Change the apparent root directory for the calling process and its children.

Signature

#include <unistd.h>

int chroot(const char * path);
path
Directory that will become the new apparent root. Must exist and be a directory.

Description

chroot() changes the apparent root directory for the calling process — paths starting with / are interpreted as starting under path, and absolute lookups cannot ascend above it (a final /../../../ resolves to path itself). Children inherit the chrooted view. The call requires CAP_SYS_CHROOT in the caller's user namespace and is intentionally non-recoverable in many sense — once chrooted, the process cannot easily un-chroot (the classic 'chroot break' trick relies on holding a directory fd opened before chroot() and using fchdir to climb out, which is why chroot is NOT a security boundary by itself).
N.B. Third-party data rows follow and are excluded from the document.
First-principles data

Calculations on SbGa$_{2}$AlN$_{4}$ [Pm, monoclinic] with PBEsol yield a volume of 12.4 Å³/atom.
Calculations on Mo4GaSe8 [F-43m] (+1.2% biaxial strain in the (110) plane) with PBEsol yield a volume of 20.1 Å³/atom. In the lab, unstrained Mo4GaSe8 (F-43m) shows a volume of 20.20 Å³/atom (100 K, diffraction).
With SevenNet-0 (machine-learned potential), we obtain for Fe$_{2}$PtNi [Pmmm, orthorhombic] (+2.4% uniaxial strain along [010]) a volume of 12.4 Å³/atom.
Calculations on TaNb$_{4}$ [Fmmm, orthorhombic] with PET-OMat-S (machine-learned potential) yield a volume of 18.3 Å³/atom.
Calculations on Pt$_{3}$NiSi$_{4}$ [Pm, monoclinic] (+2% biaxial strain in the (001) plane) with PET-OMat-S (machine-learned potential) yield a volume of 14.8 Å³/atom.
Calculations on Eu3Cu4Ga7 [C2/m] with PBE+U yield a volume of 19.4 Å³/atom.
With PBEsol, we obtain for Ga$_{2}$AlAs$_{3}$ [Imm2, orthorhombic] (+1.6% uniaxial strain along [010]) a volume of 23.2 Å³/atom.
With PET-MAD-S 1.6 (machine-learned potential), we obtain for phosgenite-type Pb$_{2}$CO$_{3}$Br$_{2}$ a volume of 20.1 Å³/atom. Experiment gives Pb2CO3Br2 (P4/mbm) a volume of 19.67 Å³/atom (diffraction).
Calculations on Ca2AgGa [Amm2] with PBE yield a volume of 27.3 Å³/atom.
Calculations on MgZn4O5 [R-3m] (-1% biaxial strain in the (0001) plane) with PBEsol yield a volume of 9.6 Å³/atom.
Calculations on R8 germanium (at 2.5 GPa) with PBE yield a volume of 20.7 Å³/atom. In the lab, Ge (Fd-3m) at ambient pressure shows a volume of 22.64 Å³/atom (298 K, diffraction).
With PBE, we obtain for hcp Co [P63/mmc] (started as hcp) a volume of 10.8 Å³/atom. In the lab, it shows a volume of 11.08 Å³/atom (diffraction).
With EAM (force field), we obtain for C15 TaCo$_{2}$ (+2.4% uniaxial strain along [001]) a volume of 13.1 Å³/atom. Experimentally, unstrained TaCo2 (Fd-3m) has a volume of 12.59 Å³/atom (diffraction).
Calculations on Y$_{2}$PbZrO$_{6}$ [R32, rhombohedral] with MACE-MPA-0+D3(BJ) (machine-learned potential) yield a volume of 14.9 Å³/atom.
With r²SCAN, we obtain for Ba3ZrTi2O9 [P4mm] (+0.5% uniaxial strain along [001]) a volume of 13.6 Å³/atom.
With PBEsol, we obtain for In$_{2}$AlN$_{3}$ [Imm2, orthorhombic] (-2.4% uniaxial strain along [001]) a volume of 13.5 Å³/atom.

Containers do not use chroot() for isolation; they use mount namespaces plus pivot_root() to atomically swap the entire root. chroot() survives mostly in legacy daemons (bind, vsftpd, sftp-server) and as a step in package-building chroots.

Architecture mapping

ArchitectureNumberABIEntry point
x86 (i386)61i386sys_chroot
x64 (x86_64)161commonsys_chroot
ARM64 (aarch64)51sys_chroot

Kernel history

Introduced in Linux 1.0.

  1. 1.0

    chroot() has been part of Linux since 1.0 — inherited from V7 Unix. The lack of recursion in the security model has been the same since then.

  2. 2.6.16

    pivot_root() was added so container runtimes can atomically swap the entire root filesystem (typically combined with CLONE_NEWNS to make the change local to a mount namespace). It is materially stronger than chroot() because it moves the old root out of the way and can be paired with umount() to make it unreachable.

seccomp & containers

Docker default profile

Blocked

Podman default profile

Blocked

chroot() is BLOCKED by default in Docker and Podman seccomp profiles, partly because workloads almost never need it (containers already provide a root view) and partly because misusing it can confuse the runtime. Permitting chroot() inside a container is an unusual choice — it allows the workload to create nested chroots, which is rarely useful and has occasionally been the basis of escape patterns when combined with capability misconfigurations.

libseccomp

// chroot is NOT on the Docker default allow-list; explicitly deny for clarity
seccomp_rule_add(ctx, SCMP_ACT_ERRNO(EPERM), SCMP_SYS(chroot), 0);

strace example

$ strace -e chroot sudo chroot /opt/myroot ls /
chroot("/opt/myroot")                   = 0

chroot() appears once per process when used. Following its target with -y on subsequent open() calls reveals the chrooted view. Combined with -e file, you can audit exactly what files the chrooted process touches — useful when minimising a chroot's contents.

Security & observability

chroot() is widely misunderstood as a security boundary; it is not. A process inside a chroot that retains any of: CAP_SYS_CHROOT, an open directory fd from outside the chroot, ptrace on a process outside, mknod permission to create /dev/sda — can trivially escape. The classic escape: fchdir(saved_fd) → chdir('../') × 100 → chroot('.') → /bin/sh. For real isolation, use mount namespaces + pivot_root + a read-only bind-mount, or Landlock for path-level restrictions. eBPF tracepoint sys_enter_chroot is rare in production traffic; an unexpected chroot() inside a container that wasn't already in one is incident-worthy. Set-UID daemons that chroot() then drop privileges (the BIND pattern) are the legitimate non-container use.

Errors

EACCES
Search permission denied on a component of path.
EFAULT
EIO
ELOOP
Too many symbolic links.
ENAMETOOLONG
ENOENT
path does not exist.
ENOMEM
ENOTDIR
path is not a directory.
EPERM
Caller lacks CAP_SYS_CHROOT in its user namespace.